[Problem to solve] Across the entries below, determine how many lines include the word "PBEsol". State only the resulting number.

[Supplied entries]

Relaxed structures: AgGaO2

Superlattices of AgGaO2 and AgAlO2 were built with (0001) interfaces. Each has n planes of Ga and then n of Al, and n was varied. Each stands free: its atoms and lattice relaxed, so the two kinds of layer share one in-plane lattice. The two pure crystals are given unstrained, in the same structure.

AgGaO2 (R-3m), relaxed in HSE06:
{"group": "R-3m", "cell": {"a": 2.997, "c": 18.56}, "sites": [["Ag", "3a", 0, 0, 0], ["Ga", "3b", 0, 0, 0.5], ["O", "6c", 0, 0, 0.1129]]}

AgGaO2 (R-3m), relaxed in r2SCAN+D3(BJ):
{"group": "R-3m", "cell": {"a": 2.971, "c": 18.584}, "sites": [["Ag", "3a", 0, 0, 0], ["Ga", "3b", 0, 0, 0.5], ["O", "6c", 0, 0, 0.1127]]}

Ag2AlGaO4 (R-3m), 1 + 1 superlattice, relaxed in PBEsol:
{"group": "R-3m", "cell": {"a": 2.932, "c": 36.835}, "sites": [["Ag", "6c", 0, 0, 0.251], ["Al", "3a", 0, 0, 0], ["Ga", "3b", 0, 0, 0.5], ["O", "6c", 0, 0, 0.1945], ["O", "6c", 0, 0, 0.3077]]}

Ag2AlGaO4 (R-3m), 1 + 1 superlattice, relaxed in r2SCAN:
{"group": "R-3m", "cell": {"a": 2.931, "c": 37.045}, "sites": [["Ag", "6c", 0, 0, 0.251], ["Al", "3a", 0, 0, 0], ["Ga", "3b", 0, 0, 0.5], ["O", "6c", 0, 0, 0.1942], ["O", "6c", 0, 0, 0.3079]]}

Ag2AlGaO4 (R-3m), 1 + 1 superlattice, relaxed in r2SCAN+D3(BJ):
{"group": "R-3m", "cell": {"a": 2.918, "c": 36.955}, "sites": [["Ag", "6c", 0, 0, 0.249], ["Al", "3b", 0, 0, 0.5], ["Ga", "3a", 0, 0, 0], ["O", "6c", 0, 0, 0.1921], ["O", "6c", 0, 0, 0.3057]]}

Ag2AlGaO4 (R-3m), 2 + 2 superlattice, relaxed in HSE06:
{"group": "R-3m", "cell": {"a": 2.942, "c": 73.832}, "sites": [["Ag", "3a", 0, 0, 0], ["Ag", "3b", 0, 0, 0.5], ["Ag", "6c", 0, 0, 0.249], ["Al", "6c", 0, 0, 0.1255], ["Ga", "6c", 0, 0, 0.3755], ["O", "6c", 0, 0, 0.0284], ["O", "6c", 0, 0, 0.2206], ["O", "6c", 0, 0, 0.2774], ["O", "6c", 0, 0, 0.4715]]}

Ag2AlGaO4 (R-3m), 2 + 2 superlattice, relaxed in PBEsol:
{"group": "R-3m", "cell": {"a": 2.932, "c": 73.67}, "sites": [["Ag", "3a", 0, 0, 0], ["Ag", "3b", 0, 0, 0.5], ["Ag", "6c", 0, 0, 0.249], ["Al", "6c", 0, 0, 0.1255], ["Ga", "6c", 0, 0, 0.3755], ["O", "6c", 0, 0, 0.0283], ["O", "6c", 0, 0, 0.2206], ["O", "6c", 0, 0, 0.2772], ["O", "6c", 0, 0, 0.4717]]}

Ag2AlGaO4 (R-3m), 2 + 2 superlattice, relaxed in r2SCAN:
{"group": "R-3m", "cell": {"a": 2.931, "c": 74.091}, "sites": [["Ag", "3a", 0, 0, 0], ["Ag", "3b", 0, 0, 0.5], ["Ag", "6c", 0, 0, 0.251], ["Al", "6c", 0, 0, 0.3745], ["Ga", "6c", 0, 0, 0.1245], ["O", "6c", 0, 0, 0.0285], ["O", "6c", 0, 0, 0.2226], ["O", "6c", 0, 0, 0.2795], ["O", "6c", 0, 0, 0.4716]]}

Ag2AlGaO4 (R-3m), 2 + 2 superlattice, relaxed in r2SCAN+D3(BJ):
{"group": "R-3m", "cell": {"a": 2.918, "c": 73.911}, "sites": [["Ag", "3a", 0, 0, 0], ["Ag", "3b", 0, 0, 0.5], ["Ag", "6c", 0, 0, 0.251], ["Al", "6c", 0, 0, 0.3745], ["Ga", "6c", 0, 0, 0.1245], ["O", "6c", 0, 0, 0.0284], ["O", "6c", 0, 0, 0.2227], ["O", "6c", 0, 0, 0.2794], ["O", "6c", 0, 0, 0.4716]]}

Ag2AlGaO4 (P-3m1), 3 + 3 superlattice, relaxed in HSE06:
{"group": "P-3m1", "cell": {"a": 2.942, "c": 36.917}, "sites": [["Ag", "2c", 0, 0, 0.247], ["Ag", "2d", "1/3", "2/3", 0.4157], ["Ag", "2d", "1/3", "2/3", 0.9177], ["Al", "1a", 0, 0, 0], ["Al", "2d", "1/3", "2/3", 0.1647], ["Ga", "1b", 0, 0, 0.5], ["Ga", "2d", "1/3", "2/3", 0.6686], ["O", "2c", 0, 0, 0.1901], ["O", "2c", 0, 0, 0.3038], ["O", "2d", "1/3", "2/3", 0.3589], ["O", "2d", "1/3", "2/3", 0.4725], ["O", "2d", "1/3", "2/3", 0.8608], ["O", "2d", "1/3", "2/3", 0.9746]]}

Ag2AlGaO4 (P-3m1), 3 + 3 superlattice, relaxed in PBEsol:
{"group": "P-3m1", "cell": {"a": 2.933, "c": 36.837}, "sites": [["Ag", "2c", 0, 0, 0.2469], ["Ag", "2d", "1/3", "2/3", 0.4156], ["Ag", "2d", "1/3", "2/3", 0.9177], ["Al", "1a", 0, 0, 0], ["Al", "2d", "1/3", "2/3", 0.1646], ["Ga", "1b", 0, 0, 0.5], ["Ga", "2d", "1/3", "2/3", 0.6687], ["O", "2c", 0, 0, 0.1902], ["O", "2c", 0, 0, 0.3034], ["O", "2d", "1/3", "2/3", 0.3591], ["O", "2d", "1/3", "2/3", 0.4722], ["O", "2d", "1/3", "2/3", 0.861], ["O", "2d", "1/3", "2/3", 0.9744]]}

Ag2AlGaO4 (P-3m1), 3 + 3 superlattice, relaxed in r2SCAN:
{"group": "P-3m1", "cell": {"a": 2.931, "c": 37.048}, "sites": [["Ag", "2c", 0, 0, 0.247], ["Ag", "2d", "1/3", "2/3", 0.4157], ["Ag", "2d", "1/3", "2/3", 0.9177], ["Al", "1a", 0, 0, 0], ["Al", "2d", "1/3", "2/3", 0.1647], ["Ga", "1b", 0, 0, 0.5], ["Ga", "2d", "1/3", "2/3", 0.6686], ["O", "2c", 0, 0, 0.1901], ["O", "2c", 0, 0, 0.3038], ["O", "2d", "1/3", "2/3", 0.3589], ["O", "2d", "1/3", "2/3", 0.4724], ["O", "2d", "1/3", "2/3", 0.8607], ["O", "2d", "1/3", "2/3", 0.9746]]}

Ag2AlGaO4 (P-3m1), 3 + 3 superlattice, relaxed in r2SCAN+D3(BJ):
{"group": "P-3m1", "cell": {"a": 2.918, "c": 36.955}, "sites": [["Ag", "2c", 0, 0, 0.247], ["Ag", "2d", "1/3", "2/3", 0.4157], ["Ag", "2d", "1/3", "2/3", 0.9177], ["Al", "1a", 0, 0, 0], ["Al", "2d", "1/3", "2/3", 0.1646], ["Ga", "1b", 0, 0, 0.5], ["Ga", "2d", "1/3", "2/3", 0.6687], ["O", "2c", 0, 0, 0.1901], ["O", "2c", 0, 0, 0.3037], ["O", "2d", "1/3", "2/3", 0.3589], ["O", "2d", "1/3", "2/3", 0.4724], ["O", "2d", "1/3", "2/3", 0.8608], ["O", "2d", "1/3", "2/3", 0.9745]]}

AgAlO2 (R-3m), relaxed in r2SCAN+D3(BJ):
{"group": "R-3m", "cell": {"a": 2.867, "c": 18.34}, "sites": [["Ag", "3a", 0, 0, 0], ["Al", "3b", 0, 0, 0.5], ["O", "6c", 0, 0, 0.1146]]}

[Expected answer] 3